By Philip J. Kavesh, J.D., LL.M. (Taxation), CFP®, ChFC, California State Bar Certified Specialist in Estate Planning, Trust & Probate Law | Volume 2, Issue 4 (April 2014)

Over the past couple of months, we covered the importance of properly hiring and incentivizing your associate attorneys and support staff in order to build and maintain a successful estate planning practice.  Now, we will address training.

As I’ve stressed in all other aspects of your practice, you must have processes, procedures, forms and systems for everything that happens in your law firm on a daily basis.  This includes your marketing, client meetings, work production and work review, as well as your associate and staff training.

Who Should Do the Training?
The first issue that must be properly addressed and planned is who will be in charge of training a new associate attorney or staff member.  You may be surprised to learn that it should not be you, the business owner.  The only exception is if this person being hired is your very first employee.  The person who trains the new associate or staff should be the same person who was in charge of the hiring process (also not you), as indicated in one of my previous articles.

There are a number of important reasons to have the same person in charge of both hiring and training.  First, the person that did the hiring will already be invested in making sure that the new hire is properly trained and works out properly.  Second, that person doing the hiring is likely to be, on a daily basis, more knowledgeable about the exact details of the tasks for which the person is being hired and, therefore, will be a better trainer.  Third, by having the same person who was responsible for the hiring decision also doing the training, you will establish an important chain of command that the new person will turn to for supervision and answering questions, keeping you out of the loop as much as possible and allowing you to build an organization that runs on its own with the least time and effort on your part.

As an incentive to take on the extra work, I highly recommend that you establish a financial bonus for the person doing the hiring and training.  This bonus can be a discretionary amount, payable once the training has been completed and the new hire is successfully performing the duties for which they were hired, provided this is accomplished within some preset time frame established for their training and ramp-up.

Preparation for the New Hire
Prior to even being hired, the person in charge of the hiring and training process should have established a Duties List.  This Duties List should outline all of the tasks for the position for which the person has been hired.  The paralegal who helped hire the first associate attorney, or associate attorney who helped you hire the next associate attorney, or staff person that helped you hire the next staff member, will not only use that Duties List for the hiring process, but also the training process.  Furthermore, the person in charge must set specific goals in terms of training agenda, expected results and timeline.  The timeline should probably correspond with periodic reviews, as well as the overall probationary period established when the new person is hired.  For example, we inform any new staff members at their initial interview, and at the point of hire, and again at the HR meeting when they come in for their first day of employment, that during the first 90 days, the firm may let them go at will for any reason.  An associate attorney may be given a longer probationary period of anywhere between 6 to 9 months.  The initial meeting with the new hire on the first day of work will go over the duties list, this expected timeline for performance and the expected results which, if possible, should be measurable such as a certain number of tasks completed with a certain level of proficiency.

The other thing that must be prepared in advance of the person coming in for their first day of work, and communicated immediately during the orientation on that first day, is a definite training plan and schedule.  When we have a new hire join our firm, they are typically given a written agenda of what training and tasks they will be doing for each day of the first two to three weeks.  This agenda is typically very detailed, by not just the day, but by the hour.

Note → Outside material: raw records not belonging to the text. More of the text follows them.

Simulation summary

Formula & Symmetry & Case & Method & Remark & IP [eV] \\
\hline
KLiZnTe$_2$ & C2/m, monoclinic & (100) face, film thickness 18.0 Å & LDA & - & 4.16 \\
Bi$_2$SSeI$_2$ & - & two-dimensional structure & HISS & doubtful & 6.89 \\
SnPtS$_2$Se$_2$ & - & neutral antisite S on the Se sublattice (next to 1 Pt and 2 Sn) in a sheet, periodic cell with 36 atoms & r²SCAN & doubtful & 5.83 \\
Ta$_3$O$_7$F & Cmmm, orthorhombic & (010) face, film thickness 16.0 Å & EV93 & - & 5.11 \\
Cs$_2$TlSb & Imm2, orthorhombic & (100) face, film thickness 9.2 Å & HLE16 & - & 2.10 \\
Sr2CdO3 & P-3m1 & (10-10) surface, 15.4 Å film & sX-LDA & doubtful: the cells may differ in a second way, such as a distortion that only some of them made, so their differences needn't come from the stated change & 4.40 \\
Pt$_4$S$_3$Se$_3$Te$_2$ & Cm, monoclinic & two-dimensional structure, layer number N = 1 & HISS+SOC & doubtful: this k-mesh is coarse for a metal & 5.45 \\
Rb$_2$LiCrI$_6$ & P$\bar{3}$m1, trigonal & (10$\bar{1}$0) face, film thickness 13.6 Å & HISS & - & 6.22 \\
AgPbSeF & P4/nmm & (100) surface, 8.2 Å film & HSE06 & - & 5.29 \\
lithium cadmium borate (LiCdBO$_3$) & P$\bar{1}$, triclinic & (001) face, film thickness 5.5 Å & r²SCAN & - & 6.16 \\
As2Se3 & C2/m & sheet, 1 layer & r2SCAN+D3(BJ) & - & 5.21 \\
MgCd$_3$Se$_3$Te & P3m1, trigonal & (11$\bar{2}$0) face, film thickness 10.9 Å & HSE06 & - & 5.98 \\
Pb2Bi2S5 & P-3m1 & sheet, 1 layer & LDA & - & 6.34 \\
Li$_2$TaO$_3$ & C2/m, monoclinic & (010) face, film thickness 8.8 Å & LAK & - & 4.16 \\
pyrite-type GeN$_2$ & - & (001) face, film thickness 9.4 Å & HSE06 & - & 5.51 \\
In$_3$AsS$_3$ & Cm, monoclinic & (010) face, film thickness 8.1 Å & PBEsol & - & 5.88 \\
HCdOF & - & (010) film, about 11 Å thick (on the ordered crystal's own axes) & r²SCAN & - & 7.21 \\
Bi$_2$STeI$_2$ & - & two-dimensional structure & vdW-DF-cx & doubtful & 6.24 \\
Si$_3$Ge$_2$Sn & Cm, monoclinic & (010) face, 4.0 Å layer with hydrogen surface passivation & LDA & - & 4.97 \\
TlCdInBr$_6$ & P312, trigonal & (11$\bar{2}$0) face, film thickness 10.5 Å & LDA & - & 7.01 \\
CaHOAt & C2/m, monoclinic & (010) face, film thickness 6.2 Å & PBEsol & - & 5.53 \\
Ag$_2$GeS$_3$ & P2$_1$/c, monoclinic & (001) face, film thickness 11.7 Å & LDA & - & 5.61 \\
SrCaCu$_2$As$_2$ & P$\bar{3}$m1, trigonal & (11$\bar{2}$0) face, film thickness 8.3 Å & AM05 & - & 3.30 \\
Mg$_2$ZnS$_2$Se & Cmc2$_1$, orthorhombic & (110) face, film thickness 18.0 Å & HSE06 & - & 7.02 \\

We have found that the first two weeks that an employee is with you will almost invariably set the tone for the work attitude and results of that person forevermore.  When a new hire comes in and they see you already have a structured definite agenda for their training, they will not only feel acknowledged, but they will have a path to run on that will give them a comfort level and a way for them to assess for themselves their own achievements and improvements.  Too often a new hire comes in to a law firm and the training process is completely haphazard.  This results in a lack of focus for the new employee and a lower sense of self-esteem and acknowledgement, which in turn adversely affects his or her work.

The initial training of a new hire should include not only the technical aspects of their job tasks, but also the operating protocol of your firm.  This could include an organizational chart that will show the chain of command and indicate who to go to for what, who to seek for supervision and ask questions of, etc.  To download and review an example of the initial three days of our associate attorney training, click here.

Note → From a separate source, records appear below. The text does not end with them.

First-principles data

With harmonic transition-state theory on optB88-vdW//rev-vdW-DF2, we obtain for CC(O)CHC(C)O* → CHC(C)O* + CCO* on Rh(211) (remark: the same calculation in rev-vdW-DF2 missed its lab check on barriers) a log10(k_f/s⁻¹) at 200 °C of 1.1, a log10(k_f/s⁻¹) at 300 °C of 3.5, a log10(k_f/s⁻¹) at 400 °C of 5.1 and a lg(k_rev/s⁻¹) at 300 °C, site-normalised, unit coverages of 1.9.
With harmonic transition-state theory on RPBE//rev-vdW-DF2, we obtain for the reaction C2H4* + O* → CH2CH* + OH* on Mo(110) a base-10 logarithm of the per-site forward rate constant in s⁻¹ at 200 °C and unit coverages of -1.5, a base-10 logarithm of the per-site forward rate constant in s⁻¹ at 300 °C and unit coverages of 1.1, a base-10 logarithm of the per-site forward rate constant in s⁻¹ at 400 °C and unit coverages of 2.9 and a lg(k_rev/s⁻¹) at 300 °C, site-normalised, unit coverages of 6.7.
With harmonic transition-state theory on RPBE//rev-vdW-DF2, we obtain for the dissociation of adsorbed RuO2 into adsorbed RuO and O on Ru(0001) a log10(k_f/s⁻¹) at 200 °C of 10.7, a log10(k_f/s⁻¹) at 300 °C of 11.1, a log10(k_f/s⁻¹) at 400 °C of 11.4, a lg(k_rev/s⁻¹) at 300 °C, site-normalised, unit coverages of 4.2 and a log10 γ at 300 °C, γ = reaction probability per gas-surface collision of 0.0.
With harmonic transition-state theory on rev-vdW-DF2, we obtain for the Ni(CO)3* → Ni(CO)2* + CO* reaction on nickel-terminated δ-Ni2Si(100) (axes b < a < c) (remark: this method missed its lab check on barriers) a log10(k_f/s⁻¹) at 200 °C of 9.1, a log10(k_f/s⁻¹) at 300 °C of 9.8, a log10(k_f/s⁻¹) at 400 °C of 10.3 and a lg(k_rev/s⁻¹) at 300 °C, site-normalised, unit coverages of 7.7.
DFT results

Crystal, Symmetry, Theory, Remark, Energy of mixing from SnS and SnSe in the Cmc21 structure [meV/atom]
ordered SnSe0.25S0.75, "P1, triclinic", HSE06, doubtful: it includes the strain energy of another functional's geometry, 4.070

Compound, Space group, Case, Theory, Theoretical electronic band gap [eV], observed
SnO2 (tin dioxide), P4_2/nmc, -, PBE+U, 1.0, SnO2 (P42/mnm): band gap = 3.6 eV (n-type)
BaSrOSe, P4/mmm, on the lattice of BaSrOS, HSE06@PBE, 3.1, -
ordered Ca0.5Sr0.5TiO3, Pmm2, -1.5% biaxial strain in the (001) plane, r²SCANh, 3.4, -
Ti5RhAl10, P4mm, -, r2SCAN meta-GGA, 0.0, -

When proceeding with a training agenda, it is important to have a logical chronology for learning certain tasks before other tasks are taught.  Often times the mistake is made of training a new hire to take on all of his or her tasks, from A to Z, in the actual chronological order these tasks or events occur.  Although grasping a good overview of the entire duties of a person’s job is a constructive introduction, it is much better to then focus on training the new hire on the tasks that are the quickest and easiest to learn first.  This will not only give the new hire a sense of achievement as they are moving forward, but will also give you, the employer, a better understanding of this person’s attitude, capabilities and skills early on, with the least amount of collateral damage occurring (if you find this out much later in the training process).

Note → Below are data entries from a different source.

First-principles data

According to harmonic transition-state theory on rev-vdW-DF2, the reaction MoBr4* → MoBr3* + Br* on Mo/N-terminated β-Mo2N(001) (remark: this method missed its lab check on barriers; it probably has a faster way to split; a reactant or product has no intact minimum) has a log10 of the forward rate constant in s⁻¹ at 200 °C of 8.0, a log10 of the forward rate constant in s⁻¹ at 300 °C of 8.9, a log10 of the forward rate constant in s⁻¹ at 400 °C of 9.5 and a log10 of the reactive uptake coefficient per gas-surface collision at T = 300 °C of 0.0.

According to harmonic transition-state theory on RPBE//rev-vdW-DF2, the loss of one H atom from adsorbed C$_2$H$_4$ to the Al/Sc-terminated Al$_3$Sc(111) surface, leaving CH$_2$CH* and H* has a log10 of the forward rate constant in s⁻¹ at 200 °C of 2.9, a log10 of the forward rate constant in s⁻¹ at 300 °C of 4.6, a log10 of the forward rate constant in s⁻¹ at 400 °C of 5.9, a log10 k$_b$ (s⁻¹ per site, unit coverages) at 300 °C of 6.3 and a log10 of the reactive uptake coefficient per gas-surface collision at T = 300 °C of -10.1.

According to harmonic transition-state theory on optB88-vdW//rev-vdW-DF2, RuF5* + Zn* → RuF4* + ZnF* on Ru(0001) (remark: the same calculation in rev-vdW-DF2 missed its lab check on barriers; the saddle is only one stage's, and another may be higher; DFT didn't follow the whole path) has a common logarithm of the rate constant of the forward reaction in s⁻¹ per site, at 200 °C and unit coverages of 12.2, a common logarithm of the rate constant of the forward reaction in s⁻¹ per site, at 300 °C and unit coverages of 12.4, a common logarithm of the rate constant of the forward reaction in s⁻¹ per site, at 400 °C and unit coverages of 12.4 and a log10 k$_b$ (s⁻¹ per site, unit coverages) at 300 °C of 5.9.

According to harmonic transition-state theory on rev-vdW-DF2, the reaction Al(N(CH3)2)Cl* → AlCl* + N(CH3)2* on Al-terminated γ-TiAl(110) (remark: this method missed its lab check on barriers) has a log10 of the forward rate constant in s⁻¹ at 200 °C of 4.0, a log10 of the forward rate constant in s⁻¹ at 300 °C of 5.6, a log10 of the forward rate constant in s⁻¹ at 400 °C of 6.8 and a log10 k$_b$ (s⁻¹ per site, unit coverages) at 300 °C of 8.8.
DFT results

Within r²SCAN+rVV10, monoclinic BeB7 in Cm, No. 8 is found to have an E_f of -0.09 eV/atom.
Within r²SCAN, Zr5Ge3C in P63/mcm is found to have an E_f of -0.96 eV/atom.
orthorhombic Na2Pd3S4 in Immm, No. 71 was studied in r²SCAN, where its E_f equals -0.69 eV/atom.
tetragonal Y5Mg3 in P4/mmm, No. 123 was studied in PBE, where its E_f equals -0.07 eV/atom.
Within r²SCAN+rVV10, tetragonal BaPbBr4 in I4_1/amd, No. 141 is found to have an E_f of -1.76 eV/atom.
Within r²SCAN+rVV10, monoclinic TlBiGeS4 in P2_1/c, No. 14 is found to have an E_f of -0.48 eV/atom.
orthorhombic GeVO4 in Pmmm, No. 47 was studied in r²SCAN+U, where its E_f equals -2.19 eV/atom.
Within r²SCAN, hexagonal LaIr3Pt2 in P6/mmm, No. 191 is found to have an E_f of -0.56 eV/atom.
Within r²SCAN, hexagonal BaAuSb in P6_3/mmc, No. 194 is found to have an E_f of -1.08 eV/atom.
cubic CsKHg2F6 in Fm-3m, No. 225 was studied in r²SCAN, where its E_f equals -2.16 eV/atom.
CsAgMg2Te3 in Ama2 was studied in r²SCAN+rVV10, where its E_f equals -0.87 eV/atom.
Within PBEsol, orthorhombic CsGaH4 in Pnma, No. 62 is found to have an E_f of -0.22 eV/atom.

For example, with a new associate attorney, we typically start him or her out by teaching how to handle a document signing meeting.  This gives the attorney the big picture of understanding the components of the plan and how to explain the individual documents to the client in plain English.  It is best if the new associate also sits in on and merely observes the initial meeting with the particular client, as well as is involved with the review of the documents as they proceed through the word processing system that you have (maybe a second review after the training attorney has marked them with changes).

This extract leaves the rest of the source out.